Did you know that there are 4000 words in the English language that end with the suffix -ate: nouns, adjectives and verbs?! AND did you know that the final -ate sound can be pronounced in two different ways? Before we discuss how to pronounce words that end in -ate, what does -ate actually mean when used as a suffix?
The meaning of -ate
When forming adjectives:
- possessing; having the appearance or characteristics of, full of:
- examples: fortunate, passionate, considerate.
When forming nouns:
- a group of people: electorate
- an area ruled by: caliphate
- office, institution: magistrate, consulate
- a chemical compound: carbonate, acetate
When forming some verbs:
- “cause to become (like); act as:
- Example 1: regular + -ate → regulate (= make regular, act by rule)

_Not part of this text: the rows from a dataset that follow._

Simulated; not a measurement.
{"formula": "Ca5Bi2", "space_group": "C2/c", "property": "electric field gradients and quadrupole couplings", "method": {"name": "r²SCAN+rVV10", "program": "dft", "known_error": "In our tests on 74 crystals, none a known magnet or with a U, 83 quadrupole couplings lay typically 10% from the measured ones, but small ones can be far off, and in four salts with nearly degenerate d orbitals Fe's Mössbauer splittings were mostly 1.6 to 3 times too large."}, "notes": ["The gradients are for atoms at rest. Vzz is the tensor's principal value of largest size. A coupling is the size of eQVzz/h, for the isotope's tabulated quadrupole moment Q (Stone, IAEA, INDC(NDS)-0833, 2021, and for Bi arXiv:2503.19488). A site's number counts its element's sites in the structure's order. The gradients are calculated with harder PAW data than usual, which can change the gradients at elements other than Bi by about a tenth.", "Spin–orbit coupling is left out, which can move the gradients at and beside Bi. In our tests it moved some heavy elements' by next to nothing, and Bi's in Bi₂Se₃ by over half.", "The gradients are those of the magnetic state, whose order, uneven filling of the orbitals or slight distortion can give a site a gradient or an asymmetry that the structure's symmetry forbids. Where it makes a site's atoms differ, the largest is given. An NQR line leaves out the hyperfine field of that order, which would split it."], "caution": "Some of these results are doubtful; see the notes after them.", "values": {"sites": {"Ca1": {"Vzz_1e21_V_per_m2": -1.54, "asymmetry": 0.4, "isotope": "43Ca", "quadrupole_coupling_size_MHz": 1.52, "highest_NQR_line_MHz": 0.32}, "Ca2": {"Vzz_1e21_V_per_m2": -1.54, "asymmetry": 0.49, "isotope": "43Ca", "quadrupole_coupling_size_MHz": 1.52, "highest_NQR_line_MHz": 0.316}, "Ca3": {"Vzz_1e21_V_per_m2": 0.75, "asymmetry": 0.89, "isotope": "43Ca", "quadrupole_coupling_size_MHz": 0.736, "highest_NQR_line_MHz": 0.144}, "Bi": {"Vzz_1e21_V_per_m2": 16.9, "asymmetry": 0.74, "Vzz_axis": "at 85° to its shortest bond (to Ca)", "isotope": "209Bi", "quadrupole_coupling_size_MHz": 172, "highest_NQR_line_MHz": 27.4}}}, "structure": {"cell": {"a": 17.044, "b": 6.822, "c": 8.496, "beta": 96.98}, "sites": [["Ca", "4e", 0, 0.1189, 0.25], ["Ca", "8f", 0.0937, 0.3701, 0.9262], ["Ca", "8f", 0.2233, 0.0777, 0.3196], ["Bi", "8f", 0.1042, 0.1889, 0.5802]], "relaxed_in": "r²SCAN+rVV10", "starting_structure": "a calculated one from the Alexandria database"}, "ground_state": {"method": "r²SCAN+rVV10", "program": "dft", "energy_above_hull_meV_per_atom": 91, "magnetic_order": "ferromagnetic", "kind_of_order_is_decided_in_this_method": false}, "notes_on_the_results": {"notes": ["By Löwdin's projections, Bi's p orbital along the axis of Vzz holds 1.38 electrons, and the two across it 1.42 each on average. These counts move charge from anions to cations, so they compare only between sites with like neighbours, and to about 0.03 electron. In our tests an imbalance of under 0.2 electron followed the gradient poorly.", "At Ca1, Ca2 and Ca3, a coarser mesh of k-points may change the gradient by up to a quarter, or by 0.04 × 10²¹ V/m² where it is small.", "Where the asymmetry is near 1, Vzz's sign and axis say little.", "The remaining notes are on the crystal's structure and ground state.", "The magnetic order is undecided, since a rougher run with opposed spins, which are slight within the atomic spheres, ended near or below parallel spins and wasn't followed up. DFT often gives a metal weak moments that the real one lacks, so this one's may not be real."]}, "run_times": {"this_property": ["r²SCAN+rVV10 single point with electric field gradients, 2 runs (14 atoms, spin-polarised, 800 eV cutoff): 5.7 min (192 k-points) and 6.4 min (480 k-points) on 16 vCPUs.", "r²SCAN+rVV10 single point (14 atoms, 192 k-points, spin-polarised): 1.9 min on 16 vCPUs (AMD EPYC).", "Together these used 3.7 vCPU-hours."]}}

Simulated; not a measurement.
{"formula": "NiGe14Si17", "space_group": "Pm", "property": "band gap", "method": {"name": "HSE06, without phonons or spin–orbit coupling", "program": "dft", "known_error": "In our tests HSE06 closed several narrow gaps, of up to 0.3 eV, and an optical one of 0.75 eV. A zero can also be false where the real crystal has a lower symmetry."}, "structure": {"cell": {"a": 5.535, "b": 3.911, "c": 30.951, "beta": 90.44}, "sites": [["Ni", "1a", 0.0075, 0, 0.0032], ["Ge", "1a", -0.0068, 0, 0.3749], ["Ge", "1a", 0.7407, 0, 0.3093], ["Ge", "1a", 0.7518, 0, 0.5641], ["Ge", "1a", 1.0034, 0, 0.881], ["Ge", "1a", 0.9814, 0, 0.1193], ["Ge", "1b", 0.2135, 0.5, 0.9959], ["Ge", "1b", 0.2279, 0.5, 0.2454], ["Ge", "1b", 0.2381, 0.5, 0.4986], ["Ge", "1b", 0.2489, 0.5, 0.7504], ["Ge", "1b", 0.2659, 0.5, 0.8788], ["Ge", "1b", 0.4804, 0.5, 0.3106], ["Ge", "1b", 0.4897, 0.5, 0.564], ["Ge", "1b", 0.4808, 0.5, 0.0598], ["Ge", "1b", 0.5124, 0.5, 0.814], ["Si", "1a", 0.7255, 0, 0.1828], ["Si", "1a", 0.7363, 0, 0.4374], ["Si", "1a", 0.7478, 0, 0.6894], ["Si", "1a", 0.7604, 0, 0.947], ["Si", "1a", 0.7621, 0, 0.8153], ["Si", "1a", 0.7284, 0, 0.0544], ["Si", "1a", 0.9778, 0, 0.2446], ["Si", "1a", 0.9978, 0, 0.752], ["Si", "1a", 0.9875, 0, 0.4992], ["Si", "1a", 1.002, 0, 0.6281], ["Si", "1b", 0.2447, 0.5, 0.6276], ["Si", "1b", 0.2314, 0.5, 0.1222], ["Si", "1b", 0.2433, 0.5, 0.3749], ["Si", "1b", 0.484, 0.5, 0.1832], ["Si", "1b", 0.5043, 0.5, 0.6881], ["Si", "1b", 0.4949, 0.5, 0.4364], ["Si", "1b", 0.5189, 0.5, 0.9413]], "relaxed_in": "r²SCAN", "starting_structure": "a calculated one from the Open Quantum Materials Database"}, "values": {"band_gap_eV": 0.0}, "ground_state": {"method": "r²SCAN", "program": "dft", "energy_above_hull_meV_per_atom": 79, "band_gap_eV": 0.0, "magnetic_order": "none"}, "run_times": {"this_property": ["HSE06 single point with band energies (32 atoms, 24 k-points, bands at 4 k-points): 59 s on 32 vCPUs (AMD EPYC)."]}}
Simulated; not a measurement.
{"formula": "BaAu10Sn", "space_group": "Pmmm", "property": "plasma frequency and Fermi velocity", "method": {"name": "r²SCAN", "program": "The DFT code and BoltzTraP2 26.3.1", "known_error": "In our tests on 28 metals, its plasma frequencies missed the measured ones by 13% in the median and were mostly too high, most of all in the magnets Fe and FeSn, at 1.7 and 2.6 times the measured."}, "notes": ["BoltzTraP2 interpolated the bands from 945 irreducible k-points. The sums over the Fermi surface are at 300 K, without spin–orbit coupling. The plasma frequency is Drude's, unscreened. All electrons are taken to have one mean free path λ, which isn't calculated. Correlations that make electrons heavier are left out."], "structure": {"cell": {"a": 4.676, "b": 5.653, "c": 9.732}, "sites": [["Ba", "1a", 0, 0, 0], ["Au", "1d", 0.5, 0, 0.5], ["Au", "1f", 0.5, 0.5, 0], ["Au", "2q", 0, 0, 0.3443], ["Au", "2r", 0, 0.5, 0.1978], ["Au", "4v", 0.5, 0.2455, 0.2464], ["Sn", "1g", 0, 0.5, 0.5]], "relaxed_in": "r²SCAN", "starting_structure": "a calculated one from the Alexandria database"}, "values": {"plasma_frequency_eV": 4.47, "rms_fermi_velocity_1e5_m_per_s": 6.79, "resistivity_times_mean_free_path_1e-16_ohm_m2": 17.8, "lowest_plasma_frequency_eV": 4.04, "highest_plasma_frequency_eV": 4.96, "resistivity_times_mean_free_path_along_best_axis_1e-16_ohm_m2": 15.3, "resistivity_times_mean_free_path_along_worst_axis_1e-16_ohm_m2": 20.8}, "ground_state": {"method": "r²SCAN", "program": "dft", "energy_above_hull_meV_per_atom": 58, "magnetic_order": "none"}, "notes_on_the_results": {"notes": ["The plasma frequency is 4.96 eV along a, 4.35 along b and 4.04 along c, with a root mean square of 4.47. On their own k-mesh, these sums have 0.35 states per eV and atom at the Fermi level.", "The resistivity times λ is 15.3 × 10⁻¹⁶ Ω m² along a, 18.1 along b and 20.8 along c, with a harmonic mean of 17.8."]}, "run_times": {"this_property": ["r²SCAN single point with band energies, 8 runs (12 atoms, 180 k-points): from 9 s (bands at 60 k-points) to 39 s (bands at 320 k-points) on 16 vCPUs, summing to 3.0 min.", "BoltzTraP2, band interpolation and Boltzmann transport, 4 runs (12 atoms): from 4 s (6 bands, 60 irreducible k-points) to 9 s (6 bands, 945 irreducible k-points) on 4 vCPUs (AMD EPYC), summing to 23 s.", "Together these used 50 vCPU-minutes."]}}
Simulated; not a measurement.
{"formula": "ZnFeVO4", "space_group": "C2/m", "property": "Bader charges", "method": {"name": "r²SCAN+U (U = 2.5 eV on Fe and 1 eV on V), with Bader's analysis of the density", "program": "our DFT code", "known_error": "In our tests on over 100 crystals, our DFT code's and VASP's mean charges of an element differed by 0.01 e in the median, and by about 0.3 e at most, in perchlorates, where our DFT code's match a calculation with all the electrons."}, "notes": ["A Bader charge is not an oxidation state: in a salt it's usually smaller, and in an alloy it also counts how the atoms share the space.", "Our own script averages the atoms' charges, and gives any maximum of the density on a bond between two like atoms of a non-metal or metalloid to those atoms.", "The remaining notes are on the crystal's structure and ground state.", "In our tests on oxides, the gap in r²SCAN with a U missed measured ones by 0.5 eV on average, and was about as often too wide as too narrow.", "r²SCAN+U can choose the wrong magnetic order, or give one to a crystal that really has none.", "With a U, an order of the d orbitals can distort a crystal far more than it really does."], "values": {"mean_charges_e": {"Zn": 1.35, "Fe": 1.89, "V": 1.96, "O": -1.3}, "mean_basin_volumes_Å3": {"Zn": 10.7, "Fe": 7.6, "V": 7.7, "O": 12.2}}, "structure": {"cell": {"a": 10.316, "b": 5.957, "c": 5.931, "beta": 124.89}, "sites": [["Zn", "4i", 0.3743, 0, 0.6227], ["Fe", "4e", 0.25, 0.25, 0], ["V", "2a", 0, 0, 0], ["V", "2c", 0, 0, 0.5], ["O", "4i", 0.2354, 0, 0.7512], ["O", "4i", 0.2422, 0, 0.2208], ["O", "8j", 0.0087, 0.2289, 0.7627]], "relaxed_in": "r²SCAN+U (U = 2.5 eV on Fe and 1 eV on V)", "starting_structure": "a calculated one from the Alexandria database"}, "ground_state": {"method": "r²SCAN+U", "program": "our DFT code", "energy_above_hull_meV_per_atom": 0, "magnetic_order": "ferrimagnetic"}, "notes_on_the_results": {"notes": ["The remaining notes are on the crystal's structure and ground state.", "The crystal's structure is within 0.1 Å of space group Imma.", "The crystal's relaxation began in space group Imma with 14 atoms in the primitive cell, and didn't keep that symmetry."]}, "run_times": {"this_property": ["Our DFT code, r²SCAN+U single point with Bader charges (14 atoms, 294 k-points, spin-polarised): 31 s on 16 vCPUs (AMD EPYC)."]}}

- Example 2: active + -ate → activate (= cause to become active)
The 2 pronunciations of -ate
Now that you have an idea of how the -ate suffix affects the meaning of a word, let’s consider how to pronounce words that end in -ate. Easy, -ate sounds like the number eight, right? Well, that’s only half right. The pronunciation of -ate will depend on the word’s part of speech, whether it’s an adjective, noun or verb.
Here are 2 pronunciation rules to keep in mind when practicing the words below:
- Typically the –ate in verbs is pronounced as ‘8.’
- The –ate in nouns or adjectives, however, is pronounced as ‘it’
Nouns: Adjectives: Verbs:
advocate elaborate elaborate
affiliate fortunate affiliate
aggregate articulate articulate
certificate desperate captivate
electorate ultimate animate
Keeping in mind the rules for how to pronounce words that end in -ate, take a look at the following sentence and try to figure out how to read it properly.
The ideal candidate should have adequate experience, be a graduate from an accredited business program, be able to cooperate with others and demonstrate excellent negotiating skills.